Toni Morrison in Guadalajara City, Mexico, in 2005. (Guillermo Arias/AP)

Regarding the Aug. 7 front-page obituary for Toni Morrison, “Nobel laureate transfigured American literature”:

I’m surprised at how sad and moved I am by Ms. Morrison’s death. More than that, I suddenly realize how much she meant to me as an African Americanist scholar. I was there in the 1970s when African American studies was peripheral, minor, ignored, dismissed, etc. All of that history came rushing back to me as I thought and read about her impact. I’ve never really felt so clearly how Ms. Morrison’s presence helped to create this field, not just because of her writing but also because of her swagger and unapologetic celebration of black culture, the black past, black language, black foolishness, etc.

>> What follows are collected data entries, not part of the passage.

# Output of a DFT surrogate for possibly hypothetical materials

When Li6H2O2F4 (P-1) is calculated with ML-r2SCAN+rVV10, the DOS effective mass md* of the conduction band is 0.7 m0. When Bi2YAlO6 (P21/c) is calculated with ML-r²SCAN, the DOS effective mass md* of the conduction band is 0.8 m0. We ran ML-r2SCAN+rVV10 on orthorhombic K₂RbPrTaCuS₆ (Fddd, No. 70) and found that its DOS effective mass md* of the conduction band is 2.2 m0. We ran ML-r²SCAN on orthorhombic LiCuNpS₃ (Cmcm, No. 63) and found that its DOS effective mass md* of the conduction band is 5 m0. We ran ML-r²SCAN on KNdTa2O7 (P4/mmm) and found that its DOS effective mass md* of the conduction band is 1.1 m0. When monoclinic C₆H₈Cl₂N₂La (P2₁/m, No. 11) is calculated with ML-r2SCAN+rVV10, the DOS effective mass md* of the conduction band is 11 m0. We ran ML-r2SCAN+rVV10 on monoclinic C₆H₁₀Cl₂B₄ (P2₁/c, No. 14) and found that its DOS effective mass md* of the conduction band is 6 m0. We ran ML-r²SCAN on orthorhombic sodium trichloride (Pnma, No. 62) and found that its DOS effective mass md* of the conduction band is 10 m0. When Sc3Al3InRhF24 (P1) is calculated with ML-r2SCAN+U, the DOS effective mass md* of the conduction band is 11 m0. When monoclinic C₁₀H₁₂CdO₈ (C2/c, No. 15) is calculated with ML-r2SCAN+rVV10, the DOS effective mass md* of the conduction band is 7 m0. When Li6CuLa4O10 (P1) is calculated with ML-r²SCAN, the DOS effective mass md* of the conduction band is 12 m0. When hexagonal La₃InTiS₇ (P6₃, No. 173) is calculated with ML-r²SCAN, the DOS effective mass md* of the conduction band is 6 m0. We ran ML-r2SCAN+rVV10 on triclinic ZnP₂O₂F₈ (P-1, No. 2) and found that its DOS effective mass md* of the conduction band is 0.7 m0. When trigonal Ac₂As₅P₅ (P3₁12, No. 151) is calculated with ML-r²SCAN, the DOS effective mass md* of the conduction band is 0.8 m0. We ran ML-r2SCAN+U on tetragonal MnFeAlO₄ (P4₁22, No. 91) and found that its DOS effective mass md* of the conduction band is 8 m0. We ran ML-r2SCAN+rVV10 on SiTe2Se2 (P31) and found that its DOS effective mass md* of the conduction band is 1.5 m0. We ran ML-r2SCAN+U on monoclinic Ba₂Ra₂LaTlFe₄O₁₄ (Pc, No. 7) and found that its DOS effective mass md* of the conduction band is 0.9 m0. When monoclinic BaC₂O₂N₄·3H₂O (P2₁/c, No. 14) is calculated with ML-r2SCAN+rVV10, the DOS effective mass md* of the conduction band is 8 m0. We ran ML-r2SCAN+rVV10 on triclinic C₁₀H₉ZrF₂O₈ (P-1, No. 2) and found that its DOS effective mass md* of the conduction band is 9 m0. We ran ML-r2SCAN+U on B2Ni2O5 (C2/c) and found that its DOS effective mass md* of the conduction band is 18 m0. When monoclinic KLiSrBr₄ (P2₁/m, No. 11) is calculated with ML-r2SCAN+rVV10, the DOS effective mass md* of the conduction band is 0.4 m0. We ran ML-r²SCAN on BaCdAs2O7 (P-1) and found that its DOS effective mass md* of the conduction band is 0.4 m0. When hexagonal GdVO₃ (P6₃cm, No. 185) is calculated with ML-r2SCAN+U, the DOS effective mass md* of the conduction band is 2.5 m0. We ran ML-r²SCAN on monoclinic MgAsF₅ (P2₁/c, No. 14) and found that its DOS effective mass md* of the conduction band is 2.2 m0. When Rb2AgSbI6 (Fm-3m) is calculated with ML-r2SCAN+rVV10, the DOS effective mass md* of the conduction band is 0.5 m0. We ran ML-r2SCAN+rVV10 on Ag14Sn2Se9 (P-1) and found that its DOS effective mass md* of the conduction band is 0.3 m0. When orthorhombic Ba₂MgWN₄ (Pmn2₁, No. 31) is calculated with ML-r²SCAN, the DOS effective mass md* of the conduction band is 1.4 m0. When K6CuB4O10 (Cc) is calculated with ML-r²SCAN, the DOS effective mass md* of the conduction band is 17 m0. When monoclinic Sr₂Ge₃O₈ (C2/m, No. 12) is calculated with ML-r²SCAN, the DOS effective mass md* of the conduction band is 0.4 m0. When cubic Ca₂GaSbO₆ (Fm-3m, No. 225) is calculated with ML-r²SCAN, the DOS effective mass md* of the conduction band is 0.3 m0. We ran ML-r2SCAN+U on BaMnGeCO6 (P-3m1) and found that its DOS effective mass md* of the conduction band is 0.6 m0. We ran ML-r2SCAN+rVV10 on C13H17FTe2 (C2) and found that its DOS effective mass md* of the conduction band is 5 m0.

# Neural-network predictions for known or invented materials

* Mg₃ZnO₄ (C2/m, #12), O self-interstitial (Oᵢ): ML-r2SCAN with HSE06 band edges (remark: further charges may be stable) acceptor ionization energy (0/-1) 3.4 eV
* RbNiO₂ (C2/m, #12), Ni self-interstitial (Niᵢ): ML-HSE06 (remark: further charges may be stable) acceptor ionization energy (0/-1) 2.7 eV
* AgNiSbS3 (P212121), Sn on Sb's site: ML-HSE06 (remark: further charges may be stable) acceptor ionization energy (0/-1) 0.6 eV
* Ge₃SiO₈ (P2₁/c, #14), O self-interstitial (Oᵢ): ML-r2SCAN with HSE06 band edges (remark: further charges may be stable) acceptor ionization energy (0/-1) 3.3 eV
* KPO₃NH₃ (P2₁/c, #14), missing N atom (v_N): ML-DD-RSH-CAM (remark: further charges may be stable) acceptor ionization energy (0/-1) 6.0 eV
* Bi₆ZnO₇(PO₄)₂ (C2, #5), N at the O position (N_O): ML-r2SCAN with HSE06 band edges (remark: further charges may be stable) acceptor ionization energy (0/-1) 1.4 eV
* CaAl₂O₄-II, Li at the Ca position (Li_Ca): ML-r2SCAN with HSE06 band edges (remark: further charges may be stable) acceptor ionization energy (0/-1) 1.7 eV
* MgBe₃Te₄ (Amm2, #38), Be-on-Te antisite (Be_Te): ML-r2SCAN+rVV10 with HSE06 band edges (remark: further charges may be stable) acceptor ionization energy (0/-1) 1.6 eV
* Ba₃Ca₂Cu₂As₄ (P3̄m1, #164), Cu-on-Ca antisite (Cu_Ca): ML-r2SCAN with HSE06 band edges (remark: further charges may be stable) acceptor ionization energy (0/-1) 0.0 eV
* Ga2TiO5 (Pnma), Ga vacancy: ML-r2SCAN with HSE06 band edges (remark: further charges may be stable) acceptor ionization energy (0/-1) 1.8 eV
* Mg₃CdIn₄Ga₁₂As₁₆Se₄ (P2, #3), As-on-Se antisite (As_Se): ML-HSE06 (remark: further charges may be stable) acceptor ionization energy (0/-1) 0.1 eV
* Cu₂ZrO₄ (Fddd, #70), H interstitial (Hᵢ): ML-DD-RSH-CAM (remark: further charges may be stable) acceptor ionization energy (0/-1) 3.8 eV
* Ag₂HfF₆ (P6̄2m, #189), O at the F position (O_F): ML-DD-RSH-CAM (remark: further charges may be stable) acceptor ionization energy (0/-1) 3.9 eV
* Dy₃SbO₃ (C2/m, #12), Dy-on-Sb antisite (Dy_Sb): ML-r2SCAN with HSE06 band edges (remark: further charges may be stable; 4f levels left out) acceptor ionization energy (0/-1) 0.4 eV
* SrLaInO₄ (Pca2₁, #29), Cr at the In position (Cr_In): ML-r2SCAN with HSE06 band edges (remark: further charges may be stable) acceptor ionization energy (0/-1) 4.0 eV
* Ge₂SeS₃ (Cm, #8), Ni at the Ge position (Ni_Ge): ML-HSE06 (remark: further charges may be stable) acceptor ionization energy (0/-1) 1.0 eV
* Mg₂CaTe₂S (Cmc2₁, #36), missing S atom (v_S): ML-r2SCAN with HSE06 band edges (remark: further charges may be stable) acceptor ionization energy (0/-1) 3.2 eV
* PtAu2MoO6 (Cmc21), Au vacancy: ML-r2SCAN with HSE06 band edges (remark: further charges may be stable) acceptor ionization energy (0/-1) 0.3 eV
* orthorhombic AgInS₂, Ni at the In position (Ni_In): ML-HSE06 (remark: further charges may be stable) acceptor ionization energy (0/-1) 0.4 eV
* Ca6Bi2AsP (P21/c), Li on Ca's site: ML-DD-RSH-CAM (remark: further charges may be stable) acceptor ionization energy (0/-1) 0.2 eV
* PtGeSe (Pca2₁, #29), Sb at the Se position (Sb_Se): ML-HSE06 (remark: further charges may be stable) acceptor ionization energy (0/-1) 0.0 eV
* Ga₄TiO₈ (C2/m, #12), Ga-on-Ti antisite (Ga_Ti): ML-r2SCAN with HSE06 band edges (remark: further charges may be stable) acceptor ionization energy (0/-1) 1.2 eV
* Sr₄Ta₂O₉ (P6₃/m, #176), vanadium at the Ta position: ML-r2SCAN with HSE06 band edges (remark: further charges may be stable) acceptor ionization energy (0/-1) 3.9 eV
* In₃AsO₄ (P6₃, #173), Mg at the In position (Mg_In): ML-r2SCAN with HSE06 band edges (remark: further charges may be stable) acceptor ionization energy (0/-1) 0.6 eV
* PbSi23 (P3m1), N on Si's site: ML-r2SCAN with HSE06 band edges (remark: further charges may be stable) acceptor ionization energy (0/-1) 0.6 eV
* SiAsSe (P1̄, #2), Si-on-As antisite (Si_As): ML-r2SCAN with HSE06 band edges (remark: further charges may be stable) acceptor ionization energy (0/-1) 1.0 eV
* Ba₇Sr₂Al₆O₁₈ (Pnnm, #58), Ba self-interstitial (Baᵢ): ML-HSE06 (remark: further charges may be stable) acceptor ionization energy (0/-1) 5.0 eV
* CdTe (P1, #1), N at the Te position (N_Te): ML-HSE06 (remark: further charges may be stable) acceptor ionization energy (0/-1) 0.1 eV
* In2GeSe (I-42d), Al on Ge's site: ML-HSE06 (remark: further charges may be stable) acceptor ionization energy (0/-1) 0.1 eV
* Si₂(HfN₂)N₂ (Aea2, #41), N-on-Si antisite (N_Si): ML-r2SCAN with HSE06 band edges (remark: further charges may be stable) acceptor ionization energy (0/-1) 2.3 eV
* Pb₃GeO₅ (P2₁, #4), Al at the Pb position (Al_Pb): ML-DD-RSH-CAM (remark: further charges may be stable) acceptor ionization energy (0/-1) 3.6 eV
* KH₂I₂NO₉ (P1, #1), Cl at the O position (Cl_O): ML-HSE06 (remark: further charges may be stable) acceptor ionization energy (0/-1) 2.6 eV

Surrogate-model predictions for known or invented materials (not calculations).

In0.125Al0.125Ga0.75As/InP heterostructure on GaAs(110)
functional: ML-HSE06 + spin-orbit coupling
remark: this method failed a lab check
band offset CBM(second layer) − CBM(first layer): -0.12 eV

triclinic Zr2Pt3CuSi4 (P1, No. 1)
functional: ML-r²SCAN
bulk modulus K: 182 GPa

amorphous Ge0.39Te0.08Se0.53
functional: ML-r²SCAN
remark: a learned potential made the glass
ε_s: 13.1

amorphous Si0.16As0.16Se0.68
functional: ML-HSE06
remark: a learned potential made the glass
estimated E_g excluding tail states: 2.55 eV

triclinic Y17Zr6VO36 (P1, No. 1)
functional: an ML model of an optimally tuned hybrid with spin-orbit coupling
estimated band gap E_g: 2.07 eV

monoclinic PrAl3(BO3)4, vanadium substituting for Pr
functional: ML-r²SCAN with HSE06 band edges
remark: further charges may be stable; 4f levels left out
transition level ε(-/0) measured from the VBM: 3.91 eV

orthorhombic Ga3MoO3 (Pmm2, No. 25)
functional: ML-r²SCAN
heat of formation: -1.41 eV per atom

orthorhombic La5Y5CrPtAu4 (Pbam, No. 55)
functional: ML-r²SCAN
estimated band gap E_g: 0.00 eV

tetragonal Lu3MgMn6Si5Ge6 (001) (I4/mmm, No. 139)
functional: ML-RPBE
RPBE adsorption energy of CH3: 0.48 eV

LiCu3Ga4S8 (P-4), (001) surface
functional: ML-r²SCAN+rVV10
specific surface energy: 0.83 J/m^2

orthorhombic Y9Al24Zn9Ni2Au (Immm, No. 71)
functional: ML-r²SCAN
estimated band gap E_g: 0.00 eV

InSe monolayer in contact with Zr (0001)
functional: ML-r²SCAN+rVV10 with HSE06 band edges
remark: this method failed a lab check
electron injection barrier: 0.98 eV

LiBiSe2 (R-3m), (10-14) surface
functional: ML-r²SCAN+rVV10
VBM depth below vacuum: 4.92 eV

hexagonal Ti (10-10)/cubic PbS (111) interface, lattice match 4
functional: ML-r²SCAN+rVV10 with HSE06 band edges
remark: this method failed a lab check
electron injection barrier: -0.31 eV

LaAl0.5Y0.5O3/Sr0.5Pb0.5TiO3 heterostructure on SrHf0.25Ti0.75O3(001)
functional: an ML model of a dielectric-dependent hybrid + spin-orbit coupling
remark: this method failed a lab check
band offset CBM(second layer) − CBM(first layer): -3.14 eV

Pt(001) on LaAlO3(10−14) (rhombohedral perovskite structure)
functional: ML-r²SCAN+rVV10
remark: this method failed a lab check
work of separation W_sep: 1.52 J/m^2

monoclinic LiHgNpO5 (C2/c, No. 15), lithium–neptunium anti-site defect pair, charge: 0
functional: ML-r²SCAN
formation energy of a pair of neighbouring anti-site defects: 3.80 eV

SrAu2S2 (I41/amd), S vacancy, in the growth that favours it most
functional: ML-r²SCAN with HSE06 band edges
remark: further charges may be stable
defect formation energy E^f for a mid-gap Fermi level: 1.75 eV

Sb (0001) bonded to MoO2 (−101)
functional: ML-r²SCAN+rVV10
remark: this method failed a lab check
work of separation W_sep: 0.33 J/m^2

a-ZrO2–Y3Mg interface
functional: ML-r²SCAN
remark: a learned potential made the glass; this method failed a lab check
effective metal work function: 3.57 eV

amorphous Si38Cu32B30 oxynitride with 47% N
functional: ML-r²SCAN+rVV10
remark: a learned potential made the glass
material density: 3.16 g/cm^3

monoclinic Ba3Ge2As4 (P21/c, No. 14)
functional: ML-HSE06
estimated band gap E_g: 1.24 eV

MgCdTeS (R3m)
functional: ML-HSE06
optical permittivity ε_opt: 5.42

orthorhombic AgUSbO6 (Fmm2, No. 42)
functional: ML-r²SCAN
estimated band gap E_g: 1.25 eV

rutile RuO2 (100) covered by fcc Ni (110)
functional: ML-r²SCAN+rVV10
remark: this method failed a lab check
work of separation W_sep: 2.77 J/m^2

orthorhombic Ca2HfO4 (Pbca, No. 61)
functional: ML-r²SCAN
remark: without LO-TO splitting
highest Γ-point phonon frequency: 726 cm-1

hexagonal LiO (11-20) covered by cubic Si (110)
functional: ML-r²SCAN+rVV10
remark: this method failed a lab check
work of separation W_sep: 4.68 J/m^2

trigonal Sb2Te (0001) covered by trigonal BaMg2P2 (0001)
functional: ML-r²SCAN+rVV10
remark: this method failed a lab check
work of separation W_sep: 0.48 J/m^2

cubic TaN (100) covered by tetragonal ZnSnAs2 (101), lattice match 2
functional: ML-r²SCAN+rVV10
remark: this method failed a lab check
work of separation W_sep: 1.27 J/m^2

orthorhombic Al2CrSbO8 (Cmmm, No. 65)
functional: ML-r²SCAN+U
remark: without LO-TO splitting
highest Γ-point phonon frequency: 824 cm-1

orthorhombic Hf2Zr4CuB8 (Cmcm, No. 63)
functional: ML-r²SCAN
G: 171 GPa

hexagonal Mn2Nb4B2W5 (P-6m2, No. 187)
functional: ML-r²SCAN
heat of formation: -0.18 eV per atom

O on P's site in CuAl3P2Se2 (P-4m2) (in the growth that favours it most) was studied in ML-r2SCAN with HSE06 band edges (remark: further charges may be stable), where its formation energy with the Fermi level at midgap equals 3.0 eV.

H(i) in AgCl (Pnma) was studied in an ML model of the study of a defect (r2SCAN, against HSE06's band edges) (remark: further charges may be stable), where its defect formation energy E_f (EF at midgap, most favorable chemical potentials) equals 1.5 eV.

Within an ML model of the study of a defect (r2SCAN, against HSE06's band edges), Al(Ti) in Ti2TaO2N3 (Cmcm) (remark: further charges may be stable) is found to have a defect formation energy E_f (EF at midgap, most favorable chemical potentials) of 1.6 eV.

Ag(i) in ordered Sb2Se2.625S0.375 (P-1) was studied in an ML model of the study of a defect (r2SCAN+rVV10, against HSE06's band edges) (remark: further charges may be stable), where its defect formation energy E_f (EF at midgap, most favorable chemical potentials) equals 0.5 eV.

Te(I) in LaH2I (C2) was studied in an ML model of the study of a defect (r2SCAN+rVV10, against HSE06's band edges) (remark: further charges may be stable), where its defect formation energy E_f (EF at midgap, most favorable chemical potentials) equals 1.5 eV.

Within ML-r2SCAN with HSE06 band edges, Se(P) in BeThPO4N (P21/c) (at the chemical potential limit most favorable to the defect) (remark: further charges may be stable) is found to have a formation energy with the Fermi level at midgap of 4.6 eV.

Within an ML model of the study of a defect (r2SCAN, against HSE06's band edges), interstitial H in Ag2CdGeTe4 (I-4) (remark: further charges may be stable) is found to have a defect formation energy E_f (EF at midgap, most favorable chemical potentials) of 1.6 eV.

F(Te) in ordered AgInTe0.5Se1.5 (C2) (at the chemical potential limit most favorable to the defect) was studied in ML-r2SCAN+rVV10 with HSE06 band edges (remark: further charges may be stable), where its formation energy with the Fermi level at midgap equals 1.2 eV.

Te(I) in Li2CuI3 (Cmc21) was studied in an ML model of the study of a defect (r2SCAN+rVV10, against HSE06's band edges) (remark: further charges may be stable), where its defect formation energy E_f (EF at midgap, most favorable chemical potentials) equals 0.6 eV.

Ca on Zn's site in CuZn2GaTe4 (I-42m) was studied in an ML model of the study of a defect (r2SCAN, against HSE06's band edges) (remark: further charges may be stable), where its defect formation energy E_f (EF at midgap, most favorable chemical potentials) equals 1.4 eV.

Within ML-r2SCAN with HSE06 band edges, F(O) in Bi4V2O11 (P-1) (at the chemical potential limit most favorable to the defect) (remark: further charges may be stable) is found to have a formation energy with the Fermi level at midgap of -0.2 eV.

Interstitial H in Mg16TiSn7Ge8P32 (I-4) was studied in an ML model of the study of a defect (r2SCAN, against HSE06's band edges) (remark: further charges may be stable), where its defect formation energy E_f (EF at midgap, most favorable chemical potentials) equals 1.3 eV.

Within ML-r2SCAN+rVV10 with HSE06 band edges, V(Se) in SrYAsSe (R3m) (at the chemical potential limit most favorable to the defect) (remark: further charges may be stable) is found to have a formation energy with the Fermi level at midgap of 0.1 eV.

Within ML-r2SCAN+rVV10 with HSE06 band edges, As(Se) in InSiSe3 (P-31m) (at the chemical potential limit most favorable to the defect) (remark: further charges may be stable) is found to have a formation energy with the Fermi level at midgap of 1.1 eV.

Within ML-r2SCAN with HSE06 band edges, F on O's site in Sc7AlTeO14 (P-1) (in the growth that favours it most) (remark: further charges may be stable) is found to have a formation energy with the Fermi level at midgap of 1.1 eV.

Within ML-r2SCAN with HSE06 band edges, Na(Ba) in BaSr4Au2O8 (I4/mmm) (at the chemical potential limit most favorable to the defect) (remark: further charges may be stable) is found to have a formation energy with the Fermi level at midgap of 0.5 eV.

Nb(Ti) in Cs2ZnTiO4 (I-4) (at the chemical potential limit most favorable to the defect) was studied in ML-r2SCAN with HSE06 band edges (remark: further charges may be stable), where its formation energy with the Fermi level at midgap equals -0.1 eV.

Interstitial H in MgSnAsP (I212121) (in the growth that favours it most) was studied in ML-r2SCAN+rVV10 with HSE06 band edges (remark: further charges may be stable), where its formation energy with the Fermi level at midgap equals 1.4 eV.

O(i) in CuC4ONH7Cl (C2/m) (at the chemical potential limit most favorable to the defect) was studied in ML-r2SCAN with HSE06 band edges (remark: further charges may be stable), where its formation energy with the Fermi level at midgap equals 1.9 eV.

Mg(Ge) in ordered MgGeAs1.5P0.5 (C2) (at the chemical potential limit most favorable to the defect) was studied in ML-r2SCAN with HSE06 band edges (remark: further charges may be stable), where its formation energy with the Fermi level at midgap equals 1.5 eV.

Within an ML model of the study of a defect (r2SCAN, against HSE06's band edges), H(i) in Zn3Te2Se (I-4m2) (remark: further charges may be stable) is found to have a defect formation energy E_f (EF at midgap, most favorable chemical potentials) of 2.1 eV.

Within ML-r2SCAN with HSE06 band edges, Nb(Y) in YScO2Se (P21/m) (at the chemical potential limit most favorable to the defect) (remark: further charges may be stable) is found to have a formation energy with the Fermi level at midgap of 1.2 eV.

Cl(i) in ordered Cd0.5Mg0.5Te (P-4m2) (at the chemical potential limit most favorable to the defect) was studied in ML-r2SCAN+rVV10 with HSE06 band edges (remark: further charges may be stable), where its formation energy with the Fermi level at midgap equals 1.8 eV.

Within ML-r2SCAN with HSE06 band edges, vanadium on the La site in LaVO4 (I41/amd) (at the chemical potential limit most favorable to the defect) (remark: further charges may be stable) is found to have a formation energy with the Fermi level at midgap of 2.2 eV.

I am also thinking about how black study created Ms. Morrison. When I bought my first copy of “The Bluest Eye,” we scholars and teachers of black studies — and I mean mainly black women scholars — began to put her books on our syllabi and embrace her work when others, such as professors of “American” literature, were not prepared to think she might be as important as F. Scott Fitzgerald and Ernest Hemingway, and when many black men resented her fame and her depictions of black men. No, I want to think about the figures that all these celebrations of Ms. Morrison have yet to acknowledge, the hidden figures behind her ascendancy to this place in the literary world. No matter; Ms. Morrison knew who we were and knew we were there.